“The management of the breath is a most important factor, as the life of the tone depends on the continuance of the breath. The student must cultivate the power of quickly inhaling a full breath and of exhaling it so gradually that she can sing a phrase lasting from ten to twenty seconds. This needs months of arduous practice. In all breathing, inhale through the nose. The lower jaw during singing should be entirely relaxed.
“The tone should be focused just back of the upper front teeth. The way to place the tone forward is to think it forward. The student must think the tone into place.
“To ‘attack’ a tone is to sing it at once, without any scooping, and with free open throat. When the throat is tightened the student loses power to attack her tones in the right way.
“Phrasing, in a limited sense, is simply musical punctuation. In its broader sense it is almost synonymous with interpretation. For it has to do not only with musical punctuation but with the grouping of tones and words in such a way that the composition is rendered intelligible as a whole, so as to express the ideas of the composer. This is where the intellectual and musical qualities of the singer are brought into requisition. She must grasp the content, whether it be song or aria, in order to effect this grouping intelligently. Accent, crescendo and diminuendo are the most important factors in phrasing. From the very beginning the student should be careful how and where she takes breath and gives accent; there must always be a reason, and thought will generally make the reason clear.
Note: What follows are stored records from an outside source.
Formula	Space group	System	Functional	Remark	Result	experiment
2H-WS2	P63/mmc	Ru substituting for W, 1 in 8	r2SCAN0	doubtful	computed maximum gap around the Fermi energy 0.744 eV; computed energy separation between the highest filled and lowest empty states 0.744 eV	undoped WS2 (P63/mmc): band gap 1.35 eV (indirect, bulk)
O1-NiO₂	#164	platinum on the nickel site (Pt_Ni), site fraction 1/9	HSE06+D3(BJ)	-	computed maximum gap around the Fermi energy 2.148 eV; computed energy separation between the highest filled and lowest empty states 2.148 eV	-
tetragonal cadmium aluminum telluride CdAl₂Te₄	#111	neutral aluminum on the cadmium site (Al_Cd), 28-atom supercell	DFT-HSE06	-	computed maximum gap around the Fermi energy 2.002 eV; computed energy separation between the highest filled and lowest empty states 0.000 eV	-
orthorhombic barium copper indium sulfide BaCu₃InS₄	#40	aluminum on the indium site (Al_In), site fraction 1/4	HSE12	-	computed maximum gap around the Fermi energy 2.637 eV; computed energy separation between the highest filled and lowest empty states 2.637 eV	undoped BaCu3InS4 (Ama2): band gap 2.02 eV (UV-vis diffuse reflectance)
rhombohedral scandium indium nitride Sc₄In₃N₇	#146	lutetium on the scandium site (Lu_Sc) (site 1 of 2), 6.25% Lu substitution	DFT-HSE06	-	computed maximum gap around the Fermi energy 3.012 eV; computed energy separation between the highest filled and lowest empty states 3.012 eV	-
monoclinic scandium indium chromium fluoride ScInCrF₆	#5	neutral fluorine interstitial (Fᵢ), 27-atom supercell	DSH	-	computed maximum gap around the Fermi energy 6.454 eV; computed energy separation between the highest filled and lowest empty states 6.454 eV; net spin magnetic moment per cell 11 μ_B; maximum atom-resolved spin moment 3.414 μ_B	-
monoclinic AgBO₂	#12	silicon on the boron site (Si_B), site fraction 1/8	LAK	-	computed maximum gap around the Fermi energy 1.734 eV	-
CdSn3O4	P21/m	N substituting for O (site 1 of 4), 1 in 16	HSE06+D3(BJ)	-	computed maximum gap around the Fermi energy 0.590 eV; computed energy separation between the highest filled and lowest empty states 0.000 eV	-
IrGeSe	P-1	neutral Se vacancy, 36-atom cell	DSH	-	computed maximum gap around the Fermi energy 0.437 eV; computed energy separation between the highest filled and lowest empty states 0.437 eV	-
tetragonal CdIn₂GeAs₄	#121	-	mTASK	-	computed maximum gap around the Fermi energy 0.553 eV; computed energy separation between the highest filled and lowest empty states 0.553 eV	-
orthorhombic CuGeO₃	-	-	LAK	not the ground state	computed maximum gap around the Fermi energy 1.315 eV; computed energy separation between the highest filled and lowest empty states 1.315 eV	band gap 3.5 eV (orthorhombic chain germanate, optical absorption)
MgZn2Se2Te	P3m1	Bi substituting for Se (site 4 of 4), 1 in 12	DFT-HSE06	doubtful: the run may have ended in a false, metastable or unconverged electronic or spin state	computed maximum gap around the Fermi energy 1.339 eV; computed energy separation between the highest filled and lowest empty states 0.000 eV; net spin magnetic moment per cell 0.000 μ_B; maximum atom-resolved spin moment 0.058 μ_B	-
Ba3SiO5	I4/mcm	Be substituting for Si, 1 in 4	r2SCAN+rVV10	-	computed maximum gap around the Fermi energy 3.453 eV; computed energy separation between the highest filled and lowest empty states 0.294 eV	-
trigonal PbBAsO₅	#144	neutral oxygen vacancy (V_O) (site 2 of 5), 24-atom supercell	PBEsol0	-	computed maximum gap around the Fermi energy 4.744 eV; computed energy separation between the highest filled and lowest empty states 4.744 eV	-
monoclinic Ba-Zn-Bi compound Ba₂ZnBi₂	#15	mercury on the zinc site (Hg_Zn), site fraction 1/6	HISS	-	computed maximum gap around the Fermi energy 0.578 eV; computed energy separation between the highest filled and lowest empty states 0.578 eV	-
CaH₂O₂-II	-	neutral oxygen vacancy (V_O) (4-fold site), 40-atom supercell	DFT-HSE06	-	computed maximum gap around the Fermi energy 5.745 eV; computed energy separation between the highest filled and lowest empty states 5.745 eV	-
monoclinic Te₃Se₄	#12	-	HSE06+D3(BJ)	-	computed maximum gap around the Fermi energy 0.234 eV; computed energy separation between the highest filled and lowest empty states 0.234 eV	-
tetragonal GeS₂	#122	nickel on the germanium site (Ni_Ge), site fraction 1/10	DFT-r2SCAN	-	computed maximum gap around the Fermi energy 1.718 eV; computed energy separation between the highest filled and lowest empty states 0.423 eV	undoped GeS2 (phase not stated): band gap 3.4 eV
tetragonal copper indium telluride CuInTe₂	#122	tantalum on the indium site (Ta_In), site fraction 1/8	DD-PBE0	-	computed maximum gap around the Fermi energy 0.236 eV; computed energy separation between the highest filled and lowest empty states 0.236 eV; net spin magnetic moment per cell 2 μ_B; maximum atom-resolved spin moment 1.201 μ_B	undoped CuInTe2 (I-42d): band gap 0.95 eV
triclinic barium silver fluoride BaAgF₅	#2	neutral fluorine vacancy (V_F) (site 2 of 5), 28-atom supercell	DFT-PBEsol	-	computed maximum gap around the Fermi energy 3.606 eV; computed energy separation between the highest filled and lowest empty states 0.503 eV	-
tetragonal tungsten oxide WO₃	#113	bismuth on the tungsten site (Bi_W), site fraction 1/8	mTASK	-	computed maximum gap around the Fermi energy 2.128 eV; computed energy separation between the highest filled and lowest empty states 0.000 eV	undoped WO3 (monoclinic, P21/c): band gap 2.8 eV
trigonal Ga₄Al₄TeSe₇	#156	neutral gallium vacancy (V_Ga) (site 4 of 4), 48-atom supercell	DFT (LDA)	-	computed maximum gap around the Fermi energy 0.463 eV; computed energy separation between the highest filled and lowest empty states 0.000 eV	-
orthorhombic calcium zirconium fluoride CaZrF₆	#67	strontium on the calcium site (Sr_Ca), site fraction 1/4	DFT-HSE06	-	computed maximum gap around the Fermi energy 8.662 eV; computed energy separation between the highest filled and lowest empty states 8.662 eV	-
baddeleyite TiO₂	-	tin on the titanium site (Sn_Ti), site fraction 1/8	DD-r2SCANH	-	computed maximum gap around the Fermi energy 4.197 eV; computed energy separation between the highest filled and lowest empty states 4.197 eV	undoped TiO2 (phase not stated): band gap 3.2 eV (pure)
triclinic Pb₅CdSe₃Te₃	#1	bismuth on the tellurium site (Bi_Te) (next to 1 Cd and 5 Pb), site fraction 1/6	DFT (LDA)	-	computed maximum gap around the Fermi energy 0.359 eV; computed energy separation between the highest filled and lowest empty states 0.000 eV	-
TlBiSSe	R3m	-	AM05	-	computed maximum gap around the Fermi energy 0.396 eV; computed energy separation between the highest filled and lowest empty states 0.396 eV	TlBiSSe (trigonal layered, hexagonal setting, S/Se disordered, R-3m): band gap 0.03 eV (2 K, infrared magneto-transmission)
monoclinic lanthanum copper sulfide LaCuS₂	#14	selenium on the sulfur site (Se_S) (3-fold site), site fraction 1/16	DD-RSH-CAM+SOC	-	computed maximum gap around the Fermi energy 2.365 eV; computed energy separation between the highest filled and lowest empty states 2.365 eV	-
orthorhombic Cs₄Au₂AsBi	#38	neutral arsenic vacancy (V_As), 32-atom supercell	DFT-HSE06	doubtful	computed maximum gap around the Fermi energy 0.921 eV; net spin magnetic moment per cell 1 μ_B	-
ilmenite CdSnO3	R-3	Sb substituting for Sn, 1 in 8	DFT-HSE06	-	computed maximum gap around the Fermi energy 2.453 eV; computed energy separation between the highest filled and lowest empty states 0.000 eV	undoped CdSnO3 (ilmenite, R-3): band gap 3.07 eV
tetragonal yttrium scandium indium nitride YSc₂In₃N₆	#123	neutral yttrium vacancy (V_Y), 48-atom supercell	DFT-PBEsol	doubtful: the moment doesn't fit the electron count, so bands are partly filled on this k-mesh	computed maximum gap around the Fermi energy 0.685 eV; computed energy separation between the highest filled and lowest empty states 0.000 eV	-
NiTa2O6	P42/mnm	Ag substituting for Ta, 1 in 8	DFT-HSE06	-	computed maximum gap around the Fermi energy 1.706 eV; computed energy separation between the highest filled and lowest empty states 0.894 eV; net spin magnetic moment per cell 8 μ_B; maximum atom-resolved spin moment 1.762 μ_B	-
m-HfO₂	-	rhodium on the hafnium site (Rh_Hf), site fraction 1/8	HSE12s	-	computed maximum gap around the Fermi energy 2.557 eV; computed energy separation between the highest filled and lowest empty states 2.557 eV; net spin magnetic moment per cell 1 μ_B; maximum atom-resolved spin moment 0.585 μ_B	undoped HfO2 (monoclinic, P21/c): band gap 5.8 eV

“The first thing to be considered is the position of the body; for beauty of tone cannot be obtained unless all efforts harmonize to produce the desired result. An easy, graceful, buoyant position is essential; it can be cultivated in front of a mirror, from the first lesson.
“Tone production is the result of thought. Picture to yourself a beautiful tone; sing it on the vowel Ah. If you stood in rapture before an entrancing scene you would exclaim, Ah, how beautiful. Producing a beautiful tone rests on certain conditions. First, breath control; Second, Freedom of throat; Third, Correct focus of tone.
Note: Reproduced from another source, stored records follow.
harmonic transition-state theory on RPBE//rev-vdW-DF2 gives the H-transfer step from adsorbed CH$_2$CH$_2$CHC to the Ru(0001) surface, CH$_2$CH$_2$CHC* → CHCH$_2$CHC* + H* a decadic logarithm of the forward rate coefficient in s⁻¹ at 200 °C of 9.5, a decadic logarithm of the forward rate coefficient in s⁻¹ at 300 °C of 10.1, a decadic logarithm of the forward rate coefficient in s⁻¹ at 400 °C of 10.6 and a log10 of the site-normalized backward rate constant in s⁻¹ at unit coverages, 300 °C of 6.9.

harmonic transition-state theory on rev-vdW-DF2 gives SiClN(CH$_3$)$_2$ dissociation into N(CH$_3$)$_2$ and SiCl on the Si-terminated (011) surface of MnP-type RhSi (lattice axes b < a < c) (remark: this method missed its lab check on barriers) a decadic logarithm of the forward rate coefficient in s⁻¹ at 200 °C of 7.6, a decadic logarithm of the forward rate coefficient in s⁻¹ at 300 °C of 8.7 and a decadic logarithm of the forward rate coefficient in s⁻¹ at 400 °C of 9.4.

harmonic transition-state theory on optB88-vdW//rev-vdW-DF2 gives the reaction SiH$_3$N(CH$_3$)$_2$* → N(CH$_3$)$_2$* + SiH$_3$* on Si-terminated IrSi(011) (axes b < a < c) (remark: the same calculation in rev-vdW-DF2 missed its lab check on barriers; a pose with a barely broken bond is lower; it probably has a faster way to split; only an estimate, as no saddle converged) a decadic logarithm of the forward rate coefficient in s⁻¹ at 200 °C of 9.7, a decadic logarithm of the forward rate coefficient in s⁻¹ at 300 °C of 10.2 and a decadic logarithm of the forward rate coefficient in s⁻¹ at 400 °C of 10.6.

harmonic transition-state theory on optB88-vdW//rev-vdW-DF2 predicts that MoOBr$_2$* → MoBr$_2$* + O* on the Si-terminated Mo$_3$Si(110) surface (remark: the same calculation in rev-vdW-DF2 missed its lab check on barriers) has a decadic logarithm of the forward rate coefficient in s⁻¹ at 200 °C of 6.5, a decadic logarithm of the forward rate coefficient in s⁻¹ at 300 °C of 7.6, a decadic logarithm of the forward rate coefficient in s⁻¹ at 400 °C of 8.3 and a log10 of the site-normalized backward rate constant in s⁻¹ at unit coverages, 300 °C of 8.6.

harmonic transition-state theory on rev-vdW-DF2 predicts that the decomposition of NH$_3$* to NH$_2$* + H* on the (110) surface of molybdenum precovered with ethylbenzene at 1.7 molecules per square nanometer (1.75 nm² cell, PhEt: ethylbenzene) (remark: this method missed its lab check on clean surfaces' barriers; the search may have missed a lower arrangement of the layer) has a decadic logarithm of the forward rate coefficient in s⁻¹ at 200 °C of 6.9, a decadic logarithm of the forward rate coefficient in s⁻¹ at 300 °C of 7.8, a decadic logarithm of the forward rate coefficient in s⁻¹ at 400 °C of 8.5 and a log10 of the site-normalized backward rate constant in s⁻¹ at unit coverages, 300 °C of -0.9.

harmonic transition-state theory on rev-vdW-DF2 predicts that the CHCCHCHCCH* fragmentation step giving CHCCHCHC* + CH* on an W(110) slab (remark: this method missed its lab check on barriers) has a decadic logarithm of the forward rate coefficient in s⁻¹ at 200 °C of 3.0, a decadic logarithm of the forward rate coefficient in s⁻¹ at 300 °C of 4.8, a decadic logarithm of the forward rate coefficient in s⁻¹ at 400 °C of 6.1, a log10 of the site-normalized backward rate constant in s⁻¹ at unit coverages, 300 °C of 3.4 and a log10 γ at 300 °C, γ = reaction probability per gas-surface collision of 0.0.

harmonic transition-state theory on rev-vdW-DF2 gives OH* dissociation to H* and O* on Ru/Si-terminated RuSi(110) (CsCl structure) (remark: this method missed its lab check on barriers) a decadic logarithm of the forward rate coefficient in s⁻¹ at 200 °C of 1.4, a decadic logarithm of the forward rate coefficient in s⁻¹ at 300 °C of 3.3, a decadic logarithm of the forward rate coefficient in s⁻¹ at 400 °C of 4.7 and a log10 of the site-normalized backward rate constant in s⁻¹ at unit coverages, 300 °C of 2.6.

harmonic transition-state theory on r²SCAN+rVV10//rev-vdW-DF2 predicts that the reaction Pt(MeCp)(CH3)* → Pt(CH3)* + (MeCp)* on Si-terminated PtSi(011) (axes b < a < c) (remark: the same calculation in rev-vdW-DF2 missed its lab check on barriers; the saddle has no imaginary mode on a rigid slab) has a decadic logarithm of the forward rate coefficient in s⁻¹ at 200 °C of 11.5, a decadic logarithm of the forward rate coefficient in s⁻¹ at 300 °C of 11.8, a decadic logarithm of the forward rate coefficient in s⁻¹ at 400 °C of 12.0 and a log10 of the site-normalized backward rate constant in s⁻¹ at unit coverages, 300 °C of 7.0.

harmonic transition-state theory on optB88-vdW//rev-vdW-DF2 predicts that the reaction CH2CHCHCH2* + O* → CH2CHCCH2* + OH* on Rh(111) (remark: the same calculation in rev-vdW-DF2 missed its lab check on barriers) has a log10 of the site-normalized forward rate constant in s⁻¹ at unit coverages, 200 °C of -1.0, a log10 of the site-normalized forward rate constant in s⁻¹ at unit coverages, 300 °C of 1.5, a log10 of the site-normalized forward rate constant in s⁻¹ at unit coverages, 400 °C of 3.2 and a log10 of the site-normalized backward rate constant in s⁻¹ at unit coverages, 300 °C of 3.5.

harmonic transition-state theory on optB88-vdW//rev-vdW-DF2 predicts that the reaction Al(N(CH3)2)F2* → AlF2* + N(CH3)2* on Al-terminated γ-TiAl(110) (remark: the same calculation in rev-vdW-DF2 missed its lab check on barriers) has a decadic logarithm of the forward rate coefficient in s⁻¹ at 200 °C of 3.1, a decadic logarithm of the forward rate coefficient in s⁻¹ at 300 °C of 4.9, a decadic logarithm of the forward rate coefficient in s⁻¹ at 400 °C of 6.2, a log10 of the site-normalized backward rate constant in s⁻¹ at unit coverages, 300 °C of 8.9 and a log10 γ at 300 °C, γ = reaction probability per gas-surface collision of 0.0.

harmonic transition-state theory on rev-vdW-DF2 predicts that the surface reaction W(CH$_3$)$_6$_ads + H_ads → W(CH$_3$)$_5$_ads + CH$_4$_ads on Si-terminated tetragonal WSi$_2$(112) (remark: this method missed its lab check on barriers) has a log10 of the site-normalized forward rate constant in s⁻¹ at unit coverages, 200 °C of 2.2, a log10 of the site-normalized forward rate constant in s⁻¹ at unit coverages, 300 °C of 3.9, a log10 of the site-normalized forward rate constant in s⁻¹ at unit coverages, 400 °C of 5.1 and a log10 of the site-normalized backward rate constant in s⁻¹ at unit coverages, 300 °C of -6.8.

harmonic transition-state theory on r²SCAN+rVV10//rev-vdW-DF2 gives the reaction cyclo[CH2CHCHCHCHCH]* → C6H6* + H* on Al-terminated Al3Ti(110) (remark: the same calculation in rev-vdW-DF2 missed its lab check on barriers) a decadic logarithm of the forward rate coefficient in s⁻¹ at 200 °C of 6.8, a decadic logarithm of the forward rate coefficient in s⁻¹ at 300 °C of 8.0, a decadic logarithm of the forward rate coefficient in s⁻¹ at 400 °C of 8.9 and a log10 of the site-normalized backward rate constant in s⁻¹ at unit coverages, 300 °C of 3.3.

harmonic transition-state theory on optB88-vdW//rev-vdW-DF2 predicts that IrCl* dissociation to Ir* and Cl* on Ir(111) at a preadsorbed I coverage of 5.8 nm⁻² (surface cell area 1.03 nm²) (remark: the same calculation in rev-vdW-DF2 missed its lab check on clean surfaces' barriers) has a decadic logarithm of the forward rate coefficient in s⁻¹ at 200 °C of 8.1, a decadic logarithm of the forward rate coefficient in s⁻¹ at 300 °C of 8.9, a decadic logarithm of the forward rate coefficient in s⁻¹ at 400 °C of 9.4 and a log10 of the site-normalized backward rate constant in s⁻¹ at unit coverages, 300 °C of 6.3.

harmonic transition-state theory on optB88-vdW//rev-vdW-DF2 gives the reaction dmap* + NH3* → Hdmap* + NH2* on Ni(111) (Hdmap: 1-dimethylamino-2-propanol, dmap: 1-dimethylamino-2-propoxide) (remark: the same calculation in rev-vdW-DF2 missed its lab check on barriers) a log10 of the site-normalized forward rate constant in s⁻¹ at unit coverages, 200 °C of 0.3, a log10 of the site-normalized forward rate constant in s⁻¹ at unit coverages, 300 °C of 2.3, a log10 of the site-normalized forward rate constant in s⁻¹ at unit coverages, 400 °C of 3.7 and a log10 of the site-normalized backward rate constant in s⁻¹ at unit coverages, 300 °C of 9.5.

harmonic transition-state theory on optB88-vdW//rev-vdW-DF2 predicts that the reaction TiI4* + Si* → TiI3* + SiI* on Si-terminated C54-TiSi2(111) (remark: the same calculation in rev-vdW-DF2 missed its lab check on barriers; the surface itself rearranges) has a log10 of the site-normalized forward rate constant in s⁻¹ at unit coverages, 200 °C of 9.7, a log10 of the site-normalized forward rate constant in s⁻¹ at unit coverages, 300 °C of 10.2 and a log10 of the site-normalized forward rate constant in s⁻¹ at unit coverages, 400 °C of 10.5.

harmonic transition-state theory on optB88-vdW//rev-vdW-DF2 gives the reaction MoCl5* → MoCl4* + Cl* on Si-terminated tetragonal MoSi2(112) precovered with 19.4 Mo per nm² (1.24 nm² cell) (remark: the same calculation in rev-vdW-DF2 missed its lab check on clean surfaces' barriers; the surface itself rearranges; the layer rearranges into a lower form than its reference; an adsorbed state may be short-lived; it may split as it lands; the saddle has no imaginary mode on a rigid slab; may be too fast, as any rise to the separated fragments isn't counted; further bonds break past the saddle) a decadic logarithm of the forward rate coefficient in s⁻¹ at 200 °C of 10.0, a decadic logarithm of the forward rate coefficient in s⁻¹ at 300 °C of 10.5 and a decadic logarithm of the forward rate coefficient in s⁻¹ at 400 °C of 10.8.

“We know that a stiff jaw and tongue are the greatest hindrances to the emission of good tone. Muscles of chin and tongue must be trained to become relaxed and flexible. Do not stiffen the jaw or protrude the chin, else your appearance will be painful and your tones faulty.
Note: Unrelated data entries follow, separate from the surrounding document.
Compound & Symmetry & System & expt. & Method & Remark & Surface energy per unit area [J m-2] \\
\hline
MgCdSn2P4 & I-4 & (110) surface & - & r²SCAN+rVV10 & - & 0.87 \\
Hf$_{2}$AuAl$_{3}$(0001) surface & No. 166 & - & - & r²SCAN+rVV10 & - & 2.12 \\
MoCr$_{3}$(010) surface & No. 63 & - & - & r2SCAN & - & 2.70 \\
ordered Mg$_{0.8}$Hg$_{0.2}$S(112) surface & No. 12 & - & - & r²SCAN+rVV10 & - & 0.66 \\
BaInAs(101) surface & No. 62 & - & - & r²SCAN+rVV10 & - & 0.72 \\
Mn$_{3}$FeGe$_{2}$(101) surface & No. 38 & - & - & r²SCAN+rVV10 & - & 1.43 \\
InSbSe(201) surface & No. 62 & - & - & r2SCAN & may be polar & 0.46 \\
LaSbTe(102) surface & No. 62 & - & - & r²SCAN+rVV10 & perhaps lowered by a distortion & 0.77 \\
BaAg$_{2}$(10$\bar{1}$2) surface & No. 74 & - & - & r2SCAN & - & 0.64 \\
ordered In$_{1.5}$Al$_{0.5}$O$_{3}$(21$\bar{3}$1) surface & No. 148 & - & - & r2SCAN & may be polar & 1.32 \\
Sc$_{4}$Zn$_{3}$Ga(01$\bar{1}$2) surface & No. 166 & - & - & r2SCAN & - & 1.56 \\
antiperovskite Ti$_{3}$InN(111) surface & - & - & - & r2SCAN & - & 1.87 \\
Cs$_{3}$LuI$_{6}$(100) surface & No. 5 & - & - & r²SCAN+rVV10 & perhaps lowered by a distortion & 0.13 \\
PdAg$_{2}$S(530) surface & No. 63 & - & - & r²SCAN+rVV10 & - & 0.96 \\
AgHg2AlTe4 & I-4 & (001) surface & - & r²SCAN+rVV10 & - & 0.37 \\
2H-AgGaO2 & P63/mmc & (10-10) surface & - & r2SCAN & - & 0.85 \\
Si$_{2}$BP(211) surface & No. 122 & - & - & r²SCAN+rVV10 & may be polar & 1.97 \\
β-SeO$_{2}$(100) surface & - & - & - & r²SCAN+rVV10 & - & 0.43 \\
M-type YTaO$_{4}$(010) surface & - & - & - & r2SCAN & - & 0.80 \\
TaMn2Pd9 & I4/mmm & (116) surface & - & r2SCAN & - & 1.57 \\
CaNi2Sn & P63/mmc & (0001) surface, no spin & - & r2SCAN & - & 0.95 \\
GaAs(100) surface & - & - & GaAs (F-43m): surface energy = 0.87 J/m² ((110) face, fracture energy, fracture experiments) & r2SCAN & - & 0.97 \\
arsenopyrite-type RuSbTe(100) surface & - & - & - & r²SCAN+rVV10 & - & 1.16 \\
Sc$_{3}$Se$_{2}$S$_{2}$(001) surface & No. 12 & - & - & r2SCAN & - & 0.48 \\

“To think the tone forward is quite as important as to sing it forward. Without the mental impression of correct placing, the reality cannot exist. It is much better to think the tone forward for five minutes and sing one minute, than to practice the reverse. One should practice in fifteen-minute periods and rest at least ten minutes between. The student should never sing more than two hours a day—one in the morning and one in the afternoon. As most singers love their work, many are inclined to overdo.